Comment 1 Sourceware Commits 2021-05-11 16:17:10 UTC
The master branch has been updated by Szabolcs Nagy <nsz@sourceware.org>:

https://sourceware.org/git/gitweb.cgi?p=glibc.git;h=1387ad6225c2222f027790e3f460e31aa5dd2c54

commit 1387ad6225c2222f027790e3f460e31aa5dd2c54
Author: Szabolcs Nagy <szabolcs.nagy@arm.com>
Date:   Wed Dec 30 19:19:37 2020 +0000

    elf: Fix data races in pthread_create and TLS access [BZ #19329]
    
    DTV setup at thread creation (_dl_allocate_tls_init) is changed
    to take the dlopen lock, GL(dl_load_lock).  Avoiding data races
    here without locks would require design changes: the map that is
    accessed for static TLS initialization here may be concurrently
    freed by dlclose.  That use after free may be solved by only
    locking around static TLS setup or by ensuring dlclose does not
    free modules with static TLS, however currently every link map
    with TLS has to be accessed at least to see if it needs static
    TLS.  And even if that's solved, still a lot of atomics would be
    needed to synchronize DTV related globals without a lock.
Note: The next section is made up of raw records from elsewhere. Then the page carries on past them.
Relaxed structures: Pm-3n Nb3Pt(100) on Fm-3m CaO(100)

2 cells of Nb3Pt(100) on 5 of CaO(100), with [01-1] along [01-3]; the film is strained by +3.9% and +3.9% in the plane and −2.5% along its normal. The learned potential PET-MAD placed the film on the substrate, for up to three pairs of terminations. DFT then relaxed up to 6 Å on each side of the interface, with the rest of the substrate held and the rest of the film rigid, and the same atoms of each slab alone.

The interface (40 Ca, 30 Nb, 40 O and 10 Pt atoms), relaxed in r2SCAN+rVV10:
120
Lattice="3.3892 6.7783 0 -6.7783 3.3892 0 0 0 44.8" pbc="T T F"
Ca -1.694 1.692 7.24
Ca -5.083 5.081 7.24
Ca -1.694 5.081 7.24
Ca 1.696 5.081 7.24
Ca -1.694 8.47 7.24
O -3.39 3.386 7.271
O -0.001 3.386 7.271
O -3.39 6.775 7.271
O -0.001 6.775 7.271
O 3.389 6.775 7.271
O -1.695 1.694 9.616
Ca -6.778 3.388 9.606
Ca -3.389 3.388 9.606
Ca 0.001 3.388 9.606
O -5.085 5.084 9.616
O -1.695 5.084 9.616
O 1.694 5.084 9.616
Ca -3.389 6.777 9.606
Ca 0.001 6.777 9.606
O -1.695 8.473 9.616
O 0 0 11.998
Ca -1.695 1.695 11.998
O -3.389 3.389 11.998
O 0 3.389 11.998
Ca -5.084 5.084 11.998
Ca -1.695 5.084 11.998
Ca 1.695 5.084 11.998
O -3.389 6.778 11.998
O 0 6.778 11.998
Ca -1.695 8.473 11.998
Ca 0 0 14.394
O -1.695 1.695 14.394
Ca -3.389 3.389 14.394
Ca 0 3.389 14.394
O -5.084 5.084 14.394
O -1.695 5.084 14.394
O 1.695 5.084 14.394
Ca -3.389 6.778 14.394
Ca 0 6.778 14.394
O -1.695 8.473 14.394
O 0 0 16.791
Ca -1.695 1.695 16.791
O -3.389 3.389 16.791
O 0 3.389 16.791
Ca -5.084 5.084 16.791
Ca -1.695 5.084 16.791
Ca 1.695 5.084 16.791
O -3.389 6.778 16.791
O 0 6.778 16.791
Ca -1.695 8.473 16.791
Ca 0 0 19.187
O -1.695 1.695 19.187
Ca -3.389 3.389 19.187
Ca 0 3.389 19.187
O -5.084 5.084 19.187
O -1.695 5.084 19.187
O 1.695 5.084 19.187
Ca -3.389 6.778 19.187
Ca 0 6.778 19.187
O -1.695 8.473 19.187
Ca -1.708 1.693 21.507
Ca -5.051 5.08 21.524
O -3.384 3.386 21.562
O 0.018 3.433 21.554
Ca -1.687 5.078 21.589
Ca 1.709 5.079 21.613
O 3.368 6.748 21.562
O -3.354 6.787 21.63
O -0.039 6.754 21.619
Ca -1.738 8.482 21.622
O -1.722 1.716 23.697
O -5.026 5.075 23.712
Ca 0.048 3.227 23.91
Ca -0.034 0.179 23.983
Ca -3.387 3.336 23.981
Ca 0.013 6.904 24.008
O -1.867 8.561 24.149
O 1.666 5.114 24.239
Ca -3.401 6.649 24.204
O -1.544 4.97 24.266
Nb -1.123 4.732 26.328
Nb 1.572 5.088 26.316
Nb -2.268 8.904 26.391
Pt -5.586 5.695 26.635
Pt -0.212 7.31 26.801
Nb -3.686 3.786 27.001
Nb -1.171 1.313 27.532
Nb -2.99 6.572 27.673
Pt -3.908 8.976 28.918
Nb 0.763 3.477 28.971
Pt -2.046 3.886 29.035
Nb -5.219 4.247 29.067
Nb -0.029 5.957 29.06
Nb -0.958 8.525 29.122
Nb -1.323 1.335 30.155
Nb -3.02 6.421 30.234
Nb -3.436 3.46 31.518
Nb -0.882 4.309 31.519
Nb 1.648 5.154 31.518
Pt -5.552 5.577 31.519
Pt -0.468 7.271 31.519
Nb -2.576 9.392 31.519
Nb -1.32 1.344 32.761
Nb -3.015 6.428 32.761
Pt -2.167 3.884 34.022
Pt -3.861 8.968 34.022
Nb 0.795 3.464 34.056
Nb -5.137 4.301 34.053
Nb -0.053 5.996 34.053
Nb -0.9 8.548 34.056
Nb -1.326 1.34 35.283
Nb -3.02 6.424 35.283
Nb -3.43 3.467 36.459
Nb -0.899 4.31 36.456
Nb 1.654 5.161 36.459
Nb -2.593 9.394 36.456
Pt -5.56 5.575 36.565
Pt -0.476 7.269 36.565
Nb -1.322 1.343 37.618
Nb -3.017 6.427 37.618

The strained slab of Pm-3n Nb3Pt(100) alone (30 Nb and 10 Pt atoms), relaxed in r2SCAN+rVV10:
40
Lattice="3.3892 6.7783 0 -6.7783 3.3892 0 0 0 24" pbc="T T F"
Nb -3.465 3.411 6.471
Nb -0.767 4.057 6.484
Nb 1.527 5.333 6.485
Nb -2.551 9.368 6.472
Pt -5.478 5.494 6.572
Pt -0.54 7.288 6.572
Nb -3.006 6.385 7.446
Nb -1.313 1.304 7.504
Nb 0.79 3.438 8.895
Pt -2.168 3.863 8.86
Nb -5.109 4.253 8.921
Nb -0.025 5.944 8.894
Nb -0.906 8.518 8.921
Pt -3.846 8.909 8.859
Nb -1.313 1.303 10.085
Nb -3.008 6.387 10.061
Nb -3.435 3.422 11.378
Nb -0.881 4.271 11.378
Nb 1.649 5.117 11.378
Pt -5.551 5.539 11.379
Pt -0.468 7.234 11.379
Nb -2.576 9.355 11.378
Nb -1.32 1.306 12.62
Nb -3.014 6.39 12.62
Nb 0.796 3.426 13.915
Pt -2.166 3.846 13.882
Nb -5.136 4.264 13.913
Nb -0.052 5.958 13.913
Nb -0.899 8.51 13.915
Pt -3.861 8.93 13.882
Nb -1.325 1.303 15.143
Nb -3.02 6.386 15.143
Nb -3.429 3.429 16.318
Nb -0.898 4.273 16.316
Nb 1.654 5.124 16.318
Nb -2.593 9.357 16.316
Pt -5.559 5.537 16.424
Pt -0.475 7.231 16.424
Nb -1.321 1.306 17.477
Nb -3.016 6.39 17.477

The interface (40 Ca, 30 Nb, 40 O and 10 Pt atoms), relaxed in r2SCAN+rVV10:
120
Lattice="3.3892 6.7783 0 -6.7783 3.3892 0 0 0 43.2" pbc="T T F"
Ca -1.694 1.692 6.687
O -3.39 3.386 6.717
O -0.001 3.386 6.717
Ca -5.083 5.081 6.687
Ca -1.694 5.081 6.687
Ca 1.696 5.081 6.687
O -3.39 6.775 6.717
O -0.001 6.775 6.717
O 3.389 6.775 6.717
Ca -1.694 8.47 6.687
O -1.695 1.694 9.062
Ca -6.778 3.388 9.053
Ca -3.389 3.388 9.053
Ca 0.001 3.388 9.053
O -5.085 5.084 9.062
O -1.695 5.084 9.062
O 1.694 5.084 9.062
Ca -3.389 6.777 9.053
Ca 0.001 6.777 9.053
O -1.695 8.473 9.062
O 0 0 11.444
Ca -1.695 1.695 11.444
O -3.389 3.389 11.444
O 0 3.389 11.444
Ca -5.084 5.084 11.444
Ca -1.695 5.084 11.444
Ca 1.695 5.084 11.444
O -3.389 6.778 11.444
O 0 6.778 11.444
Ca -1.695 8.473 11.444
Ca 0 0 13.841
O -1.695 1.695 13.841
Ca -3.389 3.389 13.841
Ca 0 3.389 13.841
O -5.084 5.084 13.841
O -1.695 5.084 13.841
O 1.695 5.084 13.841
Ca -3.389 6.778 13.841
Ca 0 6.778 13.841
O -1.695 8.473 13.841
O 0 0 16.237
Ca -1.695 1.695 16.237
O -3.389 3.389 16.237
O 0 3.389 16.237
Ca -5.084 5.084 16.237
Ca -1.695 5.084 16.237
Ca 1.695 5.084 16.237
O -3.389 6.778 16.237
O 0 6.778 16.237
Ca -1.695 8.473 16.237
Ca 0 0 18.634
O -1.695 1.695 18.634
Ca -3.389 3.389 18.634
Ca 0 3.389 18.634
O -5.084 5.084 18.634
O -1.695 5.084 18.634
O 1.695 5.084 18.634
Ca -3.389 6.778 18.634
Ca 0 6.778 18.634
O -1.695 8.473 18.634
O 0 0.001 21.043
Ca -1.705 1.708 21.038
O -3.401 3.354 21.047
O -0.009 3.377 21.003
Ca -5.094 5.077 20.993
Ca -1.695 5.085 20.991
Ca 1.705 5.093 20.993
O -3.38 6.793 21.003
O 0.013 6.815 21.047
Ca -1.685 8.461 21.038
O -1.695 5.086 23.214
O -5.105 5.094 23.263
O 1.716 5.078 23.263
Ca -0.001 0.002 23.433
Ca 0.077 3.478 23.383
Ca -3.466 6.693 23.385
Ca -3.395 3.542 23.489
Ca 0.005 6.63 23.491
O -1.669 1.745 23.552
O -1.722 8.427 23.55
Nb -1.489 1.906 25.606
Nb -1.896 8.274 25.608
Nb 1.407 4.626 26.812
Nb -4.817 5.54 26.816
Pt 3.388 6.778 26.786
Pt -1.698 5.087 26.932
Nb -3.769 3.067 27.027
Nb 0.399 7.102 27.026
Nb -0.814 2.558 28.061
Nb -2.533 7.624 28.058
Nb -5.494 3.868 29.316
Nb -2.973 4.699 29.348
Nb -0.396 5.486 29.35
Nb 2.128 6.305 29.314
Pt -5.064 6.79 29.346
Pt -3.372 1.712 29.445
Nb -0.82 2.57 30.619
Nb -2.567 7.599 30.614
Nb -3.823 2.967 31.861
Nb 1.261 4.662 31.861
Pt -1.702 5.078 31.864
Nb -4.674 5.496 31.862
Pt 3.381 6.772 31.864
Nb 0.41 7.19 31.862
Nb -0.832 2.537 33.182
Nb -2.526 7.621 33.182
Pt -3.35 1.715 34.331
Nb -2.964 4.66 34.312
Nb 2.12 6.354 34.312
Pt -5.045 6.799 34.331
Nb -5.49 3.829 34.355
Nb -0.406 5.524 34.355
Nb -0.858 2.503 35.772
Nb -2.552 7.587 35.772
Nb -4.055 2.872 36.717
Nb 1.029 4.567 36.717
Pt -2.022 4.893 36.676
Nb -4.892 5.403 36.707
Pt 3.062 6.588 36.676
Nb 0.192 7.098 36.707

The strained slab of Pm-3n Nb3Pt(100) alone (30 Nb and 10 Pt atoms), relaxed in r2SCAN+rVV10:
40
Lattice="3.3892 6.7783 0 -6.7783 3.3892 0 0 0 24" pbc="T T F"
Nb -0.706 2.197 6.477
Nb -2.407 7.298 6.479
Nb -3.795 2.981 7.645
Nb 1.288 4.675 7.645
Pt -1.651 4.984 7.572
Nb -4.687 5.582 7.641
Nb 0.403 7.28 7.641
Pt -3.341 10.057 7.568
Nb -0.812 2.5 8.861
Nb -2.505 7.582 8.864
Pt -3.383 1.737 10.136
Pt 1.703 3.432 10.136
Nb -5.477 3.855 10.084
Nb -2.975 4.687 10.07
Nb -0.393 5.548 10.085
Nb 2.108 6.383 10.069
Nb -0.859 2.571 11.418
Nb -2.554 7.653 11.419
Pt -0.004 0.007 12.622
Nb -3.82 2.98 12.619
Nb 1.264 4.675 12.619
Pt -1.699 5.091 12.622
Nb -4.671 5.509 12.62
Nb 0.413 7.204 12.62
Nb -0.829 2.55 13.94
Nb -2.523 7.634 13.94
Pt -3.347 1.728 15.088
Nb -5.487 3.842 15.112
Nb -2.961 4.673 15.069
Nb -0.403 5.537 15.112
Nb 2.123 6.368 15.069
Pt -5.041 6.812 15.088
Nb -0.854 2.516 16.53
Nb -2.549 7.6 16.53
Pt -2.019 4.906 17.434
Pt 3.065 6.601 17.434
Nb -4.052 2.885 17.475
Nb 1.032 4.58 17.475
Nb -4.889 5.416 17.465
Nb 0.195 7.111 17.465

So fix
    both bug 19329 and bug 27111 with a lock that prevents DTV setup
    running concurrently with dlopen or dlclose.
    
    _dl_update_slotinfo at TLS access still does not use any locks
    so CONCURRENCY NOTES are added to explain the synchronization.
    The early exit from the slotinfo walk when max_modid is reached
    is not strictly necessary, but does not hurt either.
    
    An incorrect acquire load was removed from _dl_resize_dtv: it
    did not synchronize with any release store or fence and
    synchronization is now handled separately at thread creation
    and TLS access time.
    
    There are still a number of racy read accesses to globals that
    will be changed to relaxed MO atomics in a followup patch. This
    should not introduce regressions compared to existing behaviour
    and avoid cluttering the main part of the fix.
    
    Not all TLS access related data races got fixed here: there are
    additional races at lazy tlsdesc relocations see bug 27137.
    
    Reviewed-by: Adhemerval Zanella  <adhemerval.zanella@linaro.org>
Comment 2 Sourceware Commits 2021-05-11 16:17:25 UTC
The master branch has been updated by Szabolcs Nagy <nsz@sourceware.org>:

https://sourceware.org/git/gitweb.cgi?p=glibc.git;h=572bd547d57a39b6cf0ea072545dc4048921f4c3

commit 572bd547d57a39b6cf0ea072545dc4048921f4c3
Author: Szabolcs Nagy <szabolcs.nagy@arm.com>
Date:   Thu Dec 31 13:59:38 2020 +0000

    elf: Fix DTV gap reuse logic [BZ #27135]
    
    For some reason only dlopen failure caused dtv gaps to be reused.
    
    It is possible that the intent was to never reuse modids for a
    different module, but after dlopen failure all gaps are reused
    not just the ones caused by the unfinished dlopened.
    
    So the code has to handle reused modids already which seems to
    work, however the data races at thread creation and tls access
    (see bug 19329 and bug 27111) may be more severe if slots are
    reused so this is scheduled after those fixes. I think fixing
    the races are not simpler if reuse is disallowed and reuse has
    other benefits, so set GL(dl_tls_dtv_gaps) whenever entries are
    removed from the middle of the slotinfo list. The value does
    not have to be correct: incorrect true value causes the next
    modid query to do a slotinfo walk, incorrect false will leave
    gaps and new entries are added at the end.
    
    Fixes bug 27135.
    
    Reviewed-by: Adhemerval Zanella  <adhemerval.zanella@linaro.org>
Comment 3 Szabolcs Nagy 2021-05-11 16:26:24 UTC
fixed for 2.34